Princess Aymon de Faucigny Lucinge of Paris, who spent the summer at the Mount Washington Hotel, has left to sail for France. As the former Miss Carolyn Foster of Waltham, she has many social affiliations in Boston. She is a graduate of Lasell Seminary. Her dinner given recently for 18 guests in honor of Bishop John T. Dallas of New Hampshire was one of the notable events of the season — Sunday, August 31, 1930, Boston Herald, Boston MA
Mr. and Mrs. Arthur D. Little of Brookline arrived this week at The Mount Washing Hotel in Bretton Woods for their annual visit. The Princess Aymond de Faucigny Lucinge of Paris, who has been playing a round of visits since arriving in New York from France last month, now is at the Mount Washington for her annual visit of several weeks, joining her sister, Mrs. Frank B. Reynolds of Providence there. — Sunday, July 28, 1935, Boston Herald, Boston Mass.
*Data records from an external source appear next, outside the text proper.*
RPA@r2SCAN run on Ir1 Mo1 Pt1 W1 in Pmmm, no. 47 finished: energy of formation = -0.29 eV per atom
r2SCAN run on HfVN2 in I41/amd (remark: not the ground state) finished: energy of formation = -1.58 eV per atom
WC run on Cu3 Ta1 in Pm3̄m, no. 221 finished: energy of formation = 0.38 eV per atom
rVV10 run on Sn2 Te6 Ti1 in P3̄1m, no. 162 (remark: doubtful: it relaxed to a cell whose proportions differ from the given one's by over 8%) finished: energy of formation = -0.25 eV per atom
optB88-vdW run on ordered Mg₀.₅Cd₀.₅Pt in I4/mmm, no. 139 finished: energy of formation = -0.63 eV per atom
r2SCAN+SOC run on N1 Rb1 S3 in R3m, no. 160 (remark: doubtful: it includes the strain energy of another functional's geometry) finished: energy of formation = -0.07 eV per atom
rMS-RPBEl run on ordered HgS₀.₂Se₀.₈ in R3m, no. 160 finished: energy of formation = -0.14 eV per atom
r2SCAN run on Cr1 Hf2 N1 in Immm, no. 71 (remark: doubtful: the run may have ended in a false, metastable or unconverged electronic or spin state) finished: energy of formation = -0.70 eV per atom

As2InSe4Cl (C2/m); PBEsol (remark: doubtful); orientationally averaged electronic relative permittivity εr,∞ 14.72; mean long-wavelength refractive index 3.836
KCdCrBr₆ (#149); SCAN; magnetic moment per atom 0.33 Bohr magnetons per atom
GaBiV2O8 (P-1), on the lattice of InGaV2O8; M05-2X; computed min. direct gap 5.320 eV
Ag₂ZnAlTe₄ (#5); r2SCAN; cell volume per atom 30.3 Å3/atom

{"formula": "NaSnSb", "sg": "P63mc", "case": "antimony-site silicon, substituted fraction x = 1/8", "xc": "r²SCAN", "computed energy of the lowest unoccupied state relative to the highest occupied state [eV]": 0.000}
{"formula": "CoBr3", "sg": "P63/mcm", "xc": "rev-vdW-DF2", "density [g/cm^3]": 4.911, "average nearest-neighbor distance ⟨d_NN⟩ [angstrom]": 2.394, "cell length a [angstrom]": 6.281, "c-axis lattice parameter [angstrom]": 5.911, "average distance between Br and its 2 nearest neighbours [angstrom]": 2.394}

First-principles data

With binary-encounter-Bethe (BEB) theory on Hartree-Fock orbitals with an ωB97M-V threshold, we obtain for gaseous AlMe(NEt2) (name: (diethylamido)(methyl)aluminium) (remark: not checked against measurements) a total electron-impact ionization cross section at 50 eV of 18.4 Å², a total electron-impact ionization cross section at 70 eV of 19.2 Å², a total electron-impact ionization cross section at 100 eV of 18.5 Å², a total electron-impact ionization cross section at 200 eV of 14.4 Å², a total electron-impact ionization cross section at 500 eV of 8.34 Å² and a total electron-impact ionization cross section at 1000 eV of 5.02 Å².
crystal; symmetry; case; method; remark; net spin moment [μB per atom]
Br5Cs2FRe (100); No. 107; 11.2 Å thin film; HSE06; not the ground state; 0.33
CoF12Sb2; No. 2; -; LDA; -; 0.20
Li2NiO2; -; (0001) thin film, film thickness ~10 Å; LDA; -; 0.40
CoFePt2; No. 8; -; HSE06; -; 1.54
Mn2GeI6; P-31m; sheet, 1 layer; r2SCAN; not the ground state; 1.11
BiMn2Pd12Sb; No. 139; -; PBEsol; -; 0.58
Fe2Co3Ga; P-3m1; (10-10) surface, 6.9 Å film; LDA; -; 1.58
GaPdU; No. 189; -; PBEsol; -; 0.70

We ran r2SCAN+rVV10 on RbNbOI4 [C2] and found that its mean electron effective mass is 1.80 m_e.
We ran r2SCAN+U on BaMn(SO4)2 [R-3] and found that its mean electron effective mass is 0.66 m_e.
When Rb2Ac2PaSe6 (rubidium actinium protactinium selenide) [C2/m] is calculated with r2SCAN+rVV10, the mean electron effective mass is 4.00 m_e.
When post-perovskite ZnNaF3 [Cmcm] is calculated with DFT (r2SCAN), the mean electron effective mass is 0.53 m_e.
When KMgMoCl6 (potassium magnesium molybdenum chloride) [P-31c] is calculated with r2SCAN+U+rVV10, the mean electron effective mass is 18.00 m_e.
We ran DFT (r2SCAN) on Gd3NiAlS7 (gadolinium nickel aluminum sulfide) [P6_3] and found that its mean electron effective mass is 7.20 m_e.
We ran r2SCAN+U on KBaVF6 [P3m1] and found that its mean electron effective mass is 39.00 m_e.
When AgMgRhCl6 (silver magnesium rhodium chloride) [P-31c] is calculated with DFT (r2SCAN), the mean electron effective mass is 2.60 m_e.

When a free-standing 2D crystal of 3R-NbS2 (2-layer) is calculated with optB88-vdW, the work function is 6.3 eV.

When the (110) surface of LaB6 [Pm-3m] (5.8 Å film) is calculated with GGA-PBEsol, the work function is 5.0 eV. Measurements on the (110) surface of LaB6 (Pm-3m) find a work function of 2.65 eV (single crystal, (110) face, 300 K, field-emission retarding potential).

When the Ti2CN(010) surface [Cmmm, no. 65] (film 4.2 angstroms in thickness) is calculated with GGA-PBEsol (remark: doubtful), the work function is 3.3 eV.

When the MnFeGe4(100) surface [I422, no. 97] (film 5.9 angstroms in thickness) is calculated with GGA-PBE, the work function is 4.2 eV.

{"formula": "ε-Ti2N", "sg": "P42/mnm", "case": "-0.8% biaxial strain in the (001) plane", "xc": "rSCAN", "density of states within about 0.2 eV of the Fermi level [states/eV per atom]": 0.459}
{"formula": "Ga3AlP3As", "sg": "Cm, #8", "case": "uniaxially strained by +3% along [010], zero transverse strain", "xc": "r²SCAN+rVV10", "electron effective mass [electron masses]": 0.40}
{"formula": "InSc2AlO6", "sg": "R3, #146", "case": "under biaxial strain of +1.5% in the (0001) plane", "xc": "PBEsol", "remark": "doubtful: it includes the strain energy of another functional's geometry", "energy relative to the unstrained cell [meV/atom]": -1.363}
{"formula": "CoNi2Ge6", "sg": "I4/mmm, #139", "xc": "MS2", "density of states within about 0.2 eV of the Fermi level [states/eV per atom]": 0.297}
{"formula": "Mg3SiSe", "sg": "P3m1", "xc": "PBEsol", "density of states within about 0.2 eV of the Fermi level [states/eV per atom]": 0.050}
{"formula": "ZrPt6Si6", "sg": "P6/mmm, #191", "case": "external pressure of 10 GPa", "xc": "PBEsol", "lattice constant a [Å]": 5.351, "lattice constant c [Å]": 7.661, "density [g/cm³]": 12.50, "mean distance to the nearest neighbour [Å]": 2.458, "mean distance from the Zr site to its 2 nearest neighbours [Å]": 2.645}
{"formula": "MgZn2O3", "sg": "P3m1", "case": "-4.5% biaxial strain in the (10-10) plane, other dimensions held", "lab value": "MgZn2O3 (alloy, P63mc): band gap = 3.99 eV (film, optical transmission)", "xc": "HSE06@PBE", "computed band gap [eV]": 3.1}
{"formula": "ZrHfMo4N6", "sg": "P-3m1, #164", "case": "uniaxial [0001] strain of -3%", "xc": "PET-MAD-S 1.6 (machine-learned potential)", "volume [Å³ per atom]": 11}
{"formula": "B2 YRh", "sg": "Pm-3m", "case": "at 4 GPa", "lab value": "YRh (Pm-3m) at ambient pressure: volume = 19.77 Å³/atom (diffraction)", "xc": "PBEsol", "volume [Å³ per atom]": 19}
{"formula": "W2SSe3", "case": "2D sheet", "xc": "LDA", "computed smallest direct gap [eV]": 1.673}
{"formula": "Ti3Nb2VN6", "sg": "Amm2, #38", "xc": "rev-vdW-DF2", "formation energy [eV per atom]": -1.6}
{"formula": "Ta2As3P", "sg": "Cm, #8", "case": "uniaxial [001] strain of +1%", "xc": "PET-OMat-S (machine-learned potential)", "lowest optical phonon at the zone centre (negative if imaginary) [cm⁻¹]": 121.4}
{"formula": "Ga2AsSb", "sg": "P3m1, #156", "xc": "SevenNet-0 (machine-learned potential)", "lowest optical phonon at the zone centre (negative if imaginary) [cm⁻¹]": 51.55}
{"formula": "Lu4IrAuAg2", "sg": "R-3m, #166", "case": "uniaxial [0001] strain of -3.6%", "xc": "PBEsol", "mean transverse strain [%]": 1.121}
{"formula": "WS (tungsten monosulfide)", "sg": "P-6m2, #187", "xc": "r2SCAN", "formation energy [eV per atom]": 0.2}
{"formula": "GeZn4O5", "sg": "R3m, #160", "xc": "PBE", "remark": "doubtful: the gap is so narrow that the bands may be inverted", "hole mass (harmonic mean over directions) [m_e]": 3.144}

DFT results

When the O_H defect in ordered Sr₀.₅Ca₀.₅H₂ (No. 123) (doped with 12.5% oxygen) is calculated with GGA-PBEsol, the lattice constant a is 3.966 Å, the lattice constant c is 5.573 Å, the mean distance from the doped site to its 10 nearest neighbours is 2.624 Å and the change in volume per atom is 0.578 %.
Computed values

HSE03 run on Ir4Ni5 (I4/mmm), (110) surface, 22.0 Å film finished: theoretical Eg = 0.00 eV
WC run on triclinic PdGe3P2 (P1) (remark: doubtful: it includes the strain energy of another functional's geometry) finished: enthalpy of formation = -0.23 eV atom⁻¹
DFT (PBEsol) run on Sr2ZnSb2 (Ibam), Te substituting for Sb, 1 in 12 (remark: doubtful: it relaxed to a cell whose proportions differ from the given one's by over 8%) finished: density of states within about 0.4 eV of the Fermi energy = 0.178 states/eV per atom
HSE06 hybrid DFT run on tetragonal TiRu5Al4(110) (P4/mmm), t_film = 4.2 Å (remark: doubtful: it includes the strain energy of another functional's geometry) finished: surface energy σ = 2.67 J m-2
r2SCAN meta-GGA run on monoclinic ordered Zr0.5Ti0.5Se2 (P2/m), Ru substituting for Ti (Ru_Ti), 1 in every 4 substituted (remark: doubtful: it includes the strain energy of another functional's geometry) finished: energy of substitution = 3.57 eV
r2SCAN meta-GGA run on tetragonal Cs2MgCl4 (I4/mmm) finished: volume = 31.5 Å³/atom; vs measured: Cs2MgCl4 (Pnma): volume 34.72 Å³/atom (diffraction)
DFT (PBEsol) run on monoclinic Nb5V (C2/m) finished: bulk elastic modulus = 182 GPa
PET-OMat-S (machine-learned potential) run on Pt2PdNi4 (R3m) finished: isotropic shear modulus μ (Hill approximation) = 77.88 GPa, modulus of elasticity (Hill average) = 207.3 GPa, C11 = 337.8 GPa, C12 = 155.8 GPa, C13 = 131.0 GPa, C33 = 327.0 GPa
HSE06 hybrid DFT run on triclinic K3ScH4F2 (P-1) finished: average electron effective mass = 1.11 m_e
HISS run on tetragonal CaSc4Zn5(101) (P4/mmm), t_film = 6.6 Å finished: theoretical Eg = 0.00 eV
r2SCAN meta-GGA run on orthorhombic ordered Ta0.25Nb0.75W (Pmmm) finished: enthalpy of formation = -0.05 eV atom⁻¹
DFT-LDA run on triclinic Sc2Mo2C3 (P-1) finished: density of states within about 0.4 eV of the Fermi energy = 0.392 states/eV per atom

| Compound | Symmetry | System | Functional | Remark | Surface energy [J/m^2] |
|---|---|---|---|---|---|
| bismuth trioxide(100) surface | Pccn | - | r2SCAN | - | 0.21 |
| CdBeS₂(110) surface | Pna2₁ | - | PBEsol | - | 0.51 |
| Cu₂CdSiTe₂S₂(111) surface | Fmm2 | - | r2SCAN+rVV10 | - | 0.47 |
| Tl2PbZrSe4 | C2/c | (221) surface | r2SCAN+rVV10 | - | 0.38 |
| GdCo3B2 | P6/mmm | (10-11) surface | r2SCAN | - | 2.20 |
| Cu6Zn2Ge | P-1 | (1-11) surface | PBEsol | - | 1.17 |
| Fe7Co | R-3m | (10-14) surface | r2SCAN | - | 2.55 |
| Ta₄GaSi(211) surface | I422 | - | r2SCAN | - | 2.65 |
| Sc₂PtGe(112̄) surface | P2₁/m | - | r2SCAN | - | 1.24 |
| HfVMo | Imma | (101) surface | r2SCAN | - | 2.70 |
| Ca₂Hf₇O₁₆(0001) surface | R3̄ | - | r2SCAN | - | 1.31 |
| Na₅YO₄(015) surface | Immm | - | r2SCAN | - | 0.59 |
| AsTeSe2 | P1 | (1-10) surface | r2SCAN | - | 0.04 |
| Er2O2Te | C2/c | (100) surface | r2SCAN | - | 0.72 |
| InAl₇N₈(010) surface | Cm | - | r2SCAN | - | 2.97 |
| MgC₄N₂H₄Cl₂(010) surface | Cmmm | - | r2SCAN | - | 0.07 |
| Ba(BF₄)F(001) surface | P2₁/m | - | r2SCAN | - | 0.25 |
| Ti₅O₂(112) surface | C2/c | - | r2SCAN | - | 1.99 |
| Zn₃Al₂S₆(101̄0) surface | R3 | - | r2SCAN+rVV10 | - | 0.78 |
| VSb₃O₇(010) surface | P1̄ | - | r2SCAN+rVV10 | - | 0.53 |
| AlZr₃N₂(101̄0) surface | P6₃/mmc | - | r2SCAN | - | 1.65 |
| Rh₄SnSb₁₂(301) surface | Im3̄ | - | r2SCAN | - | 0.81 |
| Er₃TlS(103) surface | Pnma | - | r2SCAN | - | 1.10 |
| Sr₃Nb₂O₈(101̄1) surface | R3̄ | - | r2SCAN+rVV10 | perhaps lowered by a distortion | 0.81 |
| Sr2Cd15Sn2 | R-3m | (21-31) surface | r2SCAN | - | 0.63 |
| scheelite-type strontium tungsten oxide(112) surface | - | - | r2SCAN | - | 0.64 |
| Ho₄MgS₇(010) surface | Cm | - | r2SCAN+rVV10 | - | 1.26 |
| YMoC2 | Pnma | (102) surface | r2SCAN | - | 1.80 |
| dysprosium orthoaluminate perovskite(001) surface | - | - | r2SCAN | - | 1.88 |
| potassium pentazolate(001) surface | Cmcm | - | r2SCAN | - | 0.05 |
| VWNi₆(111) surface | P4/mmm | - | r2SCAN | - | 2.82 |
| DyPdZn(101̄0) surface | P6̄2m | - | r2SCAN | - | 1.32 |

Calculated properties

| Formula | Symmetry | Method | Bare plasma frequency ω<sub>pl</sub> [eV] | rms Fermi velocity ⟨v_F²⟩^(1/2) [×10⁵ m/s] | Figure of merit ρ<sub>0λ</sub> [×10⁻¹⁶ Ω m²] | ω<sub>p</sub>,min [eV] | max. plasma freq. [eV] | Resistivity × MFP along the best axis [×10⁻¹⁶ Ω m²] |
|---|---|---|---|---|---|---|---|---|
| CoNiPd2 | P-1 | r2SCAN meta-GGA | 5.53 | 4.33 | 9.45 | 5.10 | 5.81 | 7.85 |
ilmenite-type zinc metagermanate (R-3) / HSE06 / theoretical smallest direct gap: 4.553 eV
AlB4N4P (R3m), +1.2% shear deformation between [11-20] and [1-100] / HISS (remark: doubtful) / theoretical smallest direct gap: 2.937 eV
diamond (carbon), +2.4% biaxial (110) strain at constant perpendicular cell length / LDA / theoretical smallest direct gap: 5.022 eV; vs experiment: unstrained C (diamond, Fd-3m): smallest direct gap = 7.4 eV (single crystal, 300 K, type IIa, optical)
HgZnSe2 (Cm), at 1 gigapascals / HSE06 / theoretical smallest direct gap: 0.966 eV
SrBi2O4 (C2/m), on the lattice of CaBi2O4 / HSE06 / theoretical smallest direct gap: 3.086 eV
Ag8SF6 (R-3), +1.5% isotropic strain within the (10-10) plane / r2SCANh+SOC / theoretical smallest direct gap: 1.113 eV / energy relative to the unstrained cell: 0.718 meV/atom / mean in-plane stress, positive in tension: 0.460 GPa
FeSi-type ruthenium monosilicide (P2_13), under uniaxial strain of -0.5% in the [110] direction / HSE06 / theoretical smallest direct gap: 0.872 eV / energy relative to the unstrained cell: 0.347 meV/atom / uniaxial stress, positive in tension: -1.738 GPa; vs experiment: unstrained RuSi (P213): band gap = 0.26 eV (electrical transport)
NaMg2AlS4 (I-42m) / HSE12s / theoretical smallest direct gap: 4.609 eV
Al3PAs2 (P3m1) / evGW0@PBEsol / theoretical smallest direct gap: 2.682 eV
Ca5TeSe4 (Immm) / HSE06 / theoretical smallest direct gap: 2.783 eV
ScGaN2 (P-3m1) / GW (G0W0@HSE06) / theoretical smallest direct gap: 2.216 eV
Ca2PbCl6 (C2/m) / DD-r2SCANH / theoretical smallest direct gap: 6.161 eV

Simulation summary

AM05 gives the (110) surface of rock-salt BaO in Fm-3m (7.8 Å film) an ionization energy of 2.1 eV. Experiment gives BaO (Fm-3m) an ionisation energy of 5 eV (photoemission threshold).
DFT-PBE predicts that double perovskite Sr2LiReO6 in Fm-3m has a mean high-frequency relative permittivity of 4.883, a long-wavelength refractive index n∞ averaged over polarisation directions of 2.210 and a signed birefringence (nε − nω) of 0.000.
DFT (r2SCAN) gives triclinic InGa3P3As in P1 an orientationally averaged effective hole mass (harmonic average) of 0.198 mₑ.
PBE+D3(BJ) predicts that AgAuPb8 in C222 has a volume per atom of 29 Å^3/atom.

{"compound": "pyrochlore Lu₂O₇Zr₂", "space_group": "Fd3̄m, cubic", "method": "TASK", "calculated minimum vertical band gap [eV]": 3.772}
{"compound": "Al₂As₂Ga₃InSb₄", "space_group": "P1, triclinic", "system": "P1 ordering, 43% unlike pairs", "method": "GGA-PBEsol", "E_f [eV/atom]": -0.2}
{"compound": "CuGa3As2Se2", "space_group": "P-4m2", "method": "r²SCAN", "effective mass of electrons [m₀]": 0.05}
{"compound": "Co₃MnPd", "space_group": "Imm2, orthorhombic", "method": "r²SCAN", "DOS near E_F (about ±0.2 eV) [states/eV per atom]": 0.776, "near-E_F spin polarization [%]": -59.10, "largest on-site spin moment [μ_B]": 3.248}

{"formula": "GdP (gadolinium phosphide)", "case": "(001)-oriented film, roughly 8 Å in thickness, outermost Gd sites occupied by Zr", "xc": "HSE06", "theoretical energy gap [eV]": 0.00}
{"formula": "CoS2Cl2", "sg": "C2/m", "case": "(001) surface, 13.9 Å film", "xc": "HISS", "remark": "doubtful: a missing or small moment may come from starting with too little spin, or none", "theoretical energy gap [eV]": 0.00}
{"formula": "Sr₂Ba₂S₃O", "sg": "I4/mmm", "xc": "HSE06", "theoretical energy gap [eV]": 3.16}
{"formula": "La3PS2", "sg": "C2/m", "xc": "PBEsol", "theoretical energy gap [eV]": 0.00}
{"formula": "Sr2BiSbO4BrCl", "sg": "Pm", "xc": "HSE03", "theoretical energy gap [eV]": 4.29}
{"formula": "Rh₂V (010)", "sg": "Pnma", "case": "8.1 Å thick film", "xc": "r2SCAN", "theoretical energy gap [eV]": 0.00}
{"formula": "KTaO₃ (KTO)", "sg": "R3̄", "case": "(112̄0) surface, 10.9 Å thick film", "lab value": "bulk KTaO3 (Pm-3m): band gap 3.6 eV (powder, diffuse reflectance absorption spectroscopy)", "xc": "HSE06", "theoretical energy gap [eV]": 6.01}
{"formula": "12H-cadmium iodide", "sg": "P3̄m1", "case": "2D sheet, layer count 1", "lab value": "CdI2 (P63mc): band gap 3.2 eV (an indirect gap, at an unstated temperature, by optical absorption, on a single crystal)", "xc": "HSEsol", "theoretical energy gap [eV]": 3.37}
{"formula": "plattnerite (lead dioxide)", "case": "(110) surface, 14.1 Å thick film", "lab value": "bulk PbO2 (β, P42/mnm): optical gap 1.7 eV", "xc": "r2SCAN+rVV10", "remark": "doubtful: the gap is so narrow that the bands may be crossed or inverted", "theoretical energy gap [eV]": 0.14}
{"formula": "Ni2AuAgPb4", "sg": "P2/m", "xc": "HSE06", "theoretical energy gap [eV]": 0.00}
{"formula": "WRh3", "sg": "I4/mmm", "case": "(100) surface, 3.8 Å film", "xc": "HSE06", "theoretical energy gap [eV]": 0.00}
{"formula": "Rb2NaCrF6", "sg": "Fm-3m", "case": "(110) surface, 8.9 Å film", "xc": "HSE06", "theoretical energy gap [eV]": 5.03}
{"formula": "BeGeN₂ (110)", "sg": "I4̄2d", "case": "7.4 Å thick film", "lab value": "bulk BeGeN2 (Pmc21): band gap 4.9 eV (powder, diffuse reflectance)", "xc": "PBEsol", "theoretical energy gap [eV]": 1.78}
{"formula": "HfZrCSb", "sg": "P-3m1", "xc": "HSE12s", "theoretical energy gap [eV]": 0.00}
{"formula": "Ta4Al2CN", "sg": "P-3m1", "case": "(11-20) surface, 7.5 Å film", "xc": "HISS", "theoretical energy gap [eV]": 0.00}
{"formula": "HgMnTe₂ (112̄0)", "sg": "R3̄m", "case": "5.7 Å thick film", "xc": "HSEsol", "theoretical energy gap [eV]": 0.00}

Providence, Sept. 22–Judge Hugh B. Baker granted a divorce to Mrs. Carolyn Reynold Wilson, wife of Majr. Fred W. Wilson of the U.S. Army. Non-support and extreme cruelty were the grounds of the petition but the decree was granted on the latter. Mrs. Wilson waived alimony, it being explained by her counsel, Joseph W. Grimes, that she enjoyed the income from a trust fund established for her by an aunt, Princess Aymond de Faucigny Lucinge. — Friday, September 23, 1932, Boston Herald, Boston Mass.
The photograph shown here was taken by my father in 1936, the year “Princess” Caroline died (minus the ghostly visitor on the front lawn, that I added in just for this article). The original photograph was sent to the Mount Washington Hotel several years ago for their archives.